KEY HIGHLIGHTS
- Chinese bank ICBC had secured a bank branch license to operate in India from RBI almost a decade ago
- Equity dilution by NPCI an effort diversify, distribute shareholding to a larger set of RBI-regulated entities
- ICBC among foreign banks in India that got a small pie in the NPCI which diluted a little less than 5 per cent equity
- Banking sector insiders believe the Chinese bank's investment should be seen differently from funding in banks or NBFCs
The National Payments Corporation of India (NPCI), tasked with creating retail payment and settlement infrastructure in the country, has inducted a Chinese Bank -- Industrial and Commercial Bank of China (ICBC) -- as a shareholder in the company.

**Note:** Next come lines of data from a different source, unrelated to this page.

Calculated properties

* WTi3Se5TeS2 (#156), sheared by +3% between the [1-100] and [0001] axes: rVV10 computed band gap 0.00 eV
* AlGaB2As4 (P-42m): GGA-PBEsol volume per atom 17.9 A^3/atom
* InGaAl2N4 (P3m1): GW (G0W0@PBE) computed minimum direct band gap 2.148 eV
* GaGeInO4 (#160): r²SCAN (remark: without LO-TO splitting) maximum zone-center phonon frequency (no LO-TO splitting) 707 cm⁻¹
* alpha-gallium oxide (#167): GGA-PBEsol (remark: doubtful: it includes the strain energy of another functional's geometry) formation energy -1.92 eV per atom [experiment: Ga2O3 (C2/m): formation enthalpy -1089 kJ/mol (298 K, Kubaschewski thermochemical tables)]
* GeSiO4 (#65): r2SCANh computed minimum direct band gap 4.427 eV
* Zn2SO (#8), sheared by +3% between the [001] and [100] axes: GGA-PBE average electron effective mass 0.17 m₀
* Mo8N5 (#65): GGA-PBE volume per atom 11.6 A^3/atom
* hafnium indium carbide MAX phase (#194): optB88-vdW near-Fermi-level density of states (DOS, window half-width ≈ 0.2 eV) 0.248 states/eV per atom
* Ta5FeBi3 (#193): GGA-PBE a-axis lattice constant 8.635 angstrom, lattice parameter c 5.555 angstrom
* CoCrNiO4 (#74): r²SCAN max. atomic spin moment m_s 2.830 μ_B
* MgB2F8 (#164): PBEsol+D3(BJ) ε_∞ (isotropic average) 1.801, zero-frequency electronic refractive index (directional average) 1.342, birefringence Δn (n_e − n_o) 0.000
* CoBiVO5 (P-1): PBE+U max. atomic spin moment m_s 2.720 μ_B
* SrW6O18 (P6/mmm): GGA-PBEsol computed band gap 0.00 eV
* Pt4GeSi3 (#6), -1.5% [010] uniaxial strain, lateral dimensions fixed: MACE-MPA-0 (machine-learned potential) strain-induced change in total energy 2.675 meV atom⁻¹, σ_uniaxial (tensile > 0) -3.737 GPa
* cobalt arsenide (#62), (001) in-plane biaxial strain of -1.5%: PW91 computed band gap 0.00 eV [experiment: unstrained CoAs (Pnma): band gap 0 eV (a metal, no gap)]
* Ge2Si3 (#8), pressurized to 1 GPa: GGA-PBE computed minimum direct band gap 0.843 eV
* HfNbCN (#123): WC (remark: doubtful: it includes the strain energy of another functional's geometry) formation energy -1.26 eV per atom
* Ta3NbC4 (Cmmm), +3% uniaxial strain along [001], other dimensions held: PET-OMat-S (machine-learned potential) strain-induced change in total energy 15.68 meV atom⁻¹, σ_uniaxial (tensile > 0) 14.45 GPa
* ScTe2Sb3Se (#160), (10-10) in-plane biaxial strain of -3%: LDA computed band gap 0.00 eV
* Ta5Nb (P2/m): GGA-PBEsol a-axis lattice constant 2.835 angstrom, cell parameter along the b axis 4.641 angstrom, lattice parameter c 8.047 angstrom, ρ 15.65 g/cc, mean nearest-neighbor separation 2.831 angstrom, ∠(a, c) of the conventional cell 90.04 degrees
* Ag2Te (Cmce): rev-vdW-DF2 (remark: doubtful: it includes the strain energy of another functional's geometry) formation energy 0.04 eV per atom [experiment: Ag2Te (monoclinic, P21/c): formation enthalpy -36 kJ/mol (298 K)]
* ZrSiC2 (P3m1): r²SCAN formation energy -0.14 eV per atom
* Sn3GeO8 (#148): GGA-PBE (remark: without LO-TO splitting) maximum zone-center phonon frequency (no LO-TO splitting) 637 cm⁻¹
* CdZnSe2 (#160): GGA-PBEsol frequency of the lowest Γ-point optical mode (negative values denote imaginary frequencies) 39.78 cm⁻¹
* water (#102): r2SCAN+D3(BJ) average electron effective mass 0.45 m₀
* PbSn3O4, sheet: rVV10 (remark: doubtful) E_vac − E_VBM 5.38 eV
* beta-GaAlO3, (001) in-plane biaxial strain of -3%: GGA-PBEsol longest Al bond length in the first coordination shell 1.792 angstrom, out-of-plane strain ε_⊥ for the (001) orientation 2.093 %
* chalcopyrite zinc silicon arsenide: PET-OMat-S (machine-learned potential) Voigt–Reuss–Hill shear modulus 44.34 GPa, Hill-averaged Young's modulus 108.9 GPa, elastic constant C11 108.9 GPa, elastic constant C12 44.77 GPa, elastic constant C13 47.30 GPa, elastic constant C33 104.8 GPa
* rock-salt rubidium iodide (#225): GGA-PBE average electron effective mass 0.35 m₀ [experiment: electron mass 0.72 m_e (polaron mass, cyclotron resonance)]
* beryllium sulfate (#216): HSE03 computed band gap 7.62 eV
* Pt2Ni3Cu5 (#12), uniaxial strain ∥ [100]: +3%: GGA-PBE volume per atom 12.6 A^3/atom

Chinese government-owned ICBC is also the world's largest bank in terms of assets at $4 trillion. The bank is way ahead of US biggies like JP Morgan Chase and Bank of America in terms of total assets, deposits and advances.
ICBC is already registered in India as a foreign bank. It had secured a bank branch license to operate in India from the Reserve Bank of India (RBI) almost a decade ago. That was when India-China trade ties were beginning to open new opportunities for Chinese banks with branches in India.

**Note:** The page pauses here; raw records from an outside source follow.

Computed values

| formula | symmetry | case | functional | remark | result |
|---|---|---|---|---|---|
| polar orthorhombic (Pca21) ZrO2 with Gd on 12.5% of the cation sites and F on 6.25% of the anion sites | - | stress-free, one quasi-random Zr28Gd4O60F4 cell | r2SCAN+rVV10 | - | crystallographic density 6.268 g/cm3; effective polar-mode frequency 294 cm⁻¹ |
| wurtzite AlN:La with 16.7% cation substitution and La columns running along the c axis | - | stress-free, Al40La8N48 cell | r2SCAN+rVV10 | - | crystallographic density 4.194 g/cm3; effective polar phonon frequency perpendicular to c 512 cm⁻¹; effective polar phonon frequency for E ∥ c 495 cm⁻¹ |
| solid Hf(C5Me5)(CH6B)3 (CH6B has SMILES [BH3-]C) | - | molecular crystal, space group P43, 4 formula units per primitive cell, hypothetical packing copied from the Zr analogue | rev-vdW-DF2 | - | dens. 1.562 g/cm3; lattice constant a 7.770 Å; lattice constant c 28.203 Å |
| Sr-doped polar orthorhombic ZrO2 (Pca2₁) with Sr on 3.12% of cation sites and charge-compensating vacancies on 1.56% of O sites | - | (111) film at -2% biaxial strain, one quasi-random Zr31SrO63 cell | r2SCAN+rVV10 | - | crystallographic density 6.102 g/cm3; effective polar-mode frequency 312 cm⁻¹ |
| structurally amorphous Ti80Si20 | - | melt-quenched | DFT-PBEsol | a learned potential made the glass | mass-to-volume ratio m/V 4.57 g/cm3 |
| Ca-doped polar orthorhombic Hf0.5Zr0.5O2 (Pca2₁) with Ca on 6.25% of cation sites and charge-compensating vacancies on 3.12% of O sites | - | (111) film at -2% biaxial strain, one quasi-random Hf15Zr15Ca2O62 cell | r2SCAN+rVV10 | - | crystallographic density 8.018 g/cm3; effective polar-mode frequency 307 cm⁻¹ |
| P21/c ZrO2 co-doped with 12.5% Nb on the cation sublattice and 6.25% N on the anion sublattice | - | stress-free, one quasi-random Zr28Nb4O60N4 cell | r2SCAN+rVV10 | - | crystallographic density 5.890 g/cm3; effective polar-mode frequency 346 cm⁻¹ |
| solid Sn(C5H8NS2)(Me)2Cl (C5H8NS2 has SMILES S=C([S-])N1CCCC1) | - | molecular crystal, space group P-1, 2 formula units per primitive cell | rev-vdW-DF2 | - | dens. 1.881 g/cm3; lowest non-acoustic phonon frequency at the Gamma point 38 cm⁻¹ |
| tetragonal (P42/nmc) ZrO2 with Sr on 6.25% of the cation sites and compensating vacancies on 3.12% of the O sites | - | stress-free, one quasi-random Zr30Sr2O62 cell | r2SCAN+rVV10 | - | crystallographic density 5.972 g/cm3; effective polar-mode frequency 200 cm⁻¹ |
| Hf0.5Zr0.5O2:Tm (18.8 cat%) in the monoclinic P21/c phase with compensating V_O on 4.69% of sites | - | stress-free, one quasi-random Hf13Zr13Tm6O61 cell | r2SCAN+rVV10 | - | crystallographic density 8.043 g/cm3; effective polar-mode frequency 338 cm⁻¹ |
| structurally amorphous Al3Ta | - | melt-quenched | DFT-PBEsol | a learned potential made the glass | mass-to-volume ratio m/V 6.56 g/cm3; volume change from the I4/mmm crystal with as many atoms (uncertain by 0.5 points or more) 6.4 % |
| wurtzite-type GaN with zinc substituted on 8.33% and zirconium on 8.33% of the cation sites | - | stress-free, one quasi-random Ga40Zn4Zr4N48 cell | r2SCAN+rVV10 | - | crystallographic density 6.051 g/cm3; effective polar phonon frequency perpendicular to c 535 cm⁻¹; effective polar phonon frequency for E ∥ c 466 cm⁻¹ |
| solid Os(C6H8)(C6H6) (C6H8 has SMILES C1=CCCC=C1) | - | molecular crystal, space group P212121, 4 formula units per primitive cell, hypothetical packing copied from the Ru analogue | rev-vdW-DF2 | - | dens. 2.506 g/cm3; min(a, b, c) 5.883 Å; median(a, b, c) 7.939 Å; length of the longest crystallographic axis 19.773 Å |
| P21/c phase of HfO2 | - | clamped to the polar phase's (001) plane at +3% biaxial strain, in its own lowest orientation | r2SCAN+rVV10 | - | crystallographic density 10.034 g/cm3; effective polar-mode frequency 338 cm⁻¹ |
| wurtzite ZnO doped with 16.7% Mg on the cation sites | - | (0001) film at +3% biaxial strain, one quasi-random Zn40Mg8O48 cell | r2SCAN+rVV10 | - | crystallographic density 5.170 g/cm3; effective polar phonon frequency perpendicular to c 402 cm⁻¹; effective polar phonon frequency for E ∥ c 353 cm⁻¹ |
| HfO2:Fe (18.8 cat%) in the monoclinic P21/c phase with compensating V_O on 4.69% of sites | - | stress-free, one quasi-random Hf26Fe6O61 cell | r2SCAN+rVV10 | an electronic state is unsure | crystallographic density 9.148 g/cm3; effective polar-mode frequency 337 cm⁻¹ |
| hafnium(III) nitride (HfN) | Fm-3m, no. 225 | Mo randomly substituted for Hf, 2.9 per 100 lattice sites, or 6% of the Hf sites | DFT-PBEsol | - | volumetric mass density 13.9 g/cm3; relative volume difference from the pristine crystal with the same number of sites (uncertain by 0.5 percentage points or more) -0.6 % |
| Ru2Al3 | I4/mmm, no. 139 | anti-site disordering, long-range order parameter 0.75, where 1 is ordered and 0 random | DFT-PBEsol | - | volumetric mass density 6.84 g/cm3; relative volume difference from the pristine crystal with the same number of sites (uncertain by 0.5 percentage points or more) 2.0 % |
| titanium trialuminide (Al3Ti) | I4/mmm, no. 139 | Ti randomly substituted for Al, D022 structure, 12.0 per 100 lattice sites, or 16% of the Al sites | DFT-PBEsol | - | volumetric mass density 3.64 g/cm3; relative volume difference from the pristine crystal with the same number of sites (uncertain by 0.5 percentage points or more) 1.6 % |
| polar orthorhombic (Pca21) HfO2 with La on 6.25% of the cation sites, Sc on 6.25% of the cation sites and compensating vacancies on 3.12% of the O sites | - | stress-free, one quasi-random Hf28La2Sc2O62 cell | r2SCAN+rVV10 | - | crystallographic density 9.800 g/cm3; effective polar-mode frequency 296 cm⁻¹ |
| wurtzite AlN with Mg on 8.33% of the cation sites and O on 8.33% of the anion sites | - | stress-free, one quasi-random Al44Mg4N44O4 cell | r2SCAN+rVV10 | - | crystallographic density 3.240 g/cm3; effective polar phonon frequency perpendicular to c 662 cm⁻¹; effective polar phonon frequency for E ∥ c 593 cm⁻¹ |
| gold dialuminide (AuAl2) | Fm-3m, no. 225 | Au randomly substituted for Al, 5.8 per 100 lattice sites, or 9% of the Al sites | DFT-PBEsol | - | volumetric mass density 8.54 g/cm3; relative volume difference from the pristine crystal with the same number of sites (uncertain by 0.5 percentage points or more) 1.0 % |
| RuAl | Pm-3m | antisite disorder, long-range order parameter 0.51, where 1 is ordered and 0 random | DFT-PBEsol | - | volumetric mass density 7.80 g/cm3; relative volume difference from the pristine crystal with the same number of sites (uncertain by 0.5 percentage points or more) 3.4 % |
| solid Zr(C6H8B)(C7H7) (C6H8B has SMILES CB1C=C[CH-]C=C1, C7H7 has SMILES C1=CC=C[CH-]C=C1) | - | molecular crystal, space group Pbca, 8 formula units per primitive cell | rev-vdW-DF2 | - | dens. 1.656 g/cm3; min(a, b, c) 8.116 Å; median(a, b, c) 12.345 Å; length of the longest crystallographic axis 21.888 Å |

The current equity dilution by NPCI is part of its move to diversify and distribute the shareholding to a larger set of RBI-regulated entities which also include foreign bank, NBFCs, and fintechs.
ICBC was among the foreign banks present in India that got a small pie in the NPCI which diluted a little less than 5 per cent equity in the current round. The shareholding of Chinese bank is very small, but it assumes significance in light of recent tension between the two countries.
In the last one year, political sentiments have dramatically changed against China. The government has tightened foreign portfolio investment rules especially with regard to investments coming from neighbouring countries with a Chinese connection citing 'opportunistic takeovers'.
India had also banned over 100 apps including Wechat, Shareit, TikTok, PUBG etc.
However, there is no bar on Chinese portfolio investment in India. This is actually the fourth recent investment by a Chinese institution. The People's Bank of China had made minority investments in mortgage lender HDFC Ltd, private sector ICICI Bank and non banking entity Bajaj Finance Ltd.
The People's Bank of China is the country's central bank. However, Chinese investments in India's financial services sector is no threat to the financial system. That's because the voting rights in the banking sector has been restricted to 15 per cent of the total shareholding. The acquisition of share beyond 5 per cent of the bank's capital also needs a prior approval from the RBI.
Banking sector insiders believe that the Chinese bank's investment in the NPCI, which also owns and operates innovative UPI, should be seen differently from funding in banks or NBFCs. They argue that NPCI is like a regulator for retail payments. They further say that at a time when the entire digital payments space is witnessing a transformation globally, the entry of a Chinese bank in the India's payment and settlement body is like allowing them too much access.
NPCI's core promoters initially were all big banks lead by SBI, ICICI and HDFC Bank. Four years ago, the NPCI diversified its shareholding to include dozens of Indian banks -- both public and private. Further broad-basing the equity shareholding is yet another initiative to include RBI regulated entities like new age NBFCs, Fintechs and foreign banks.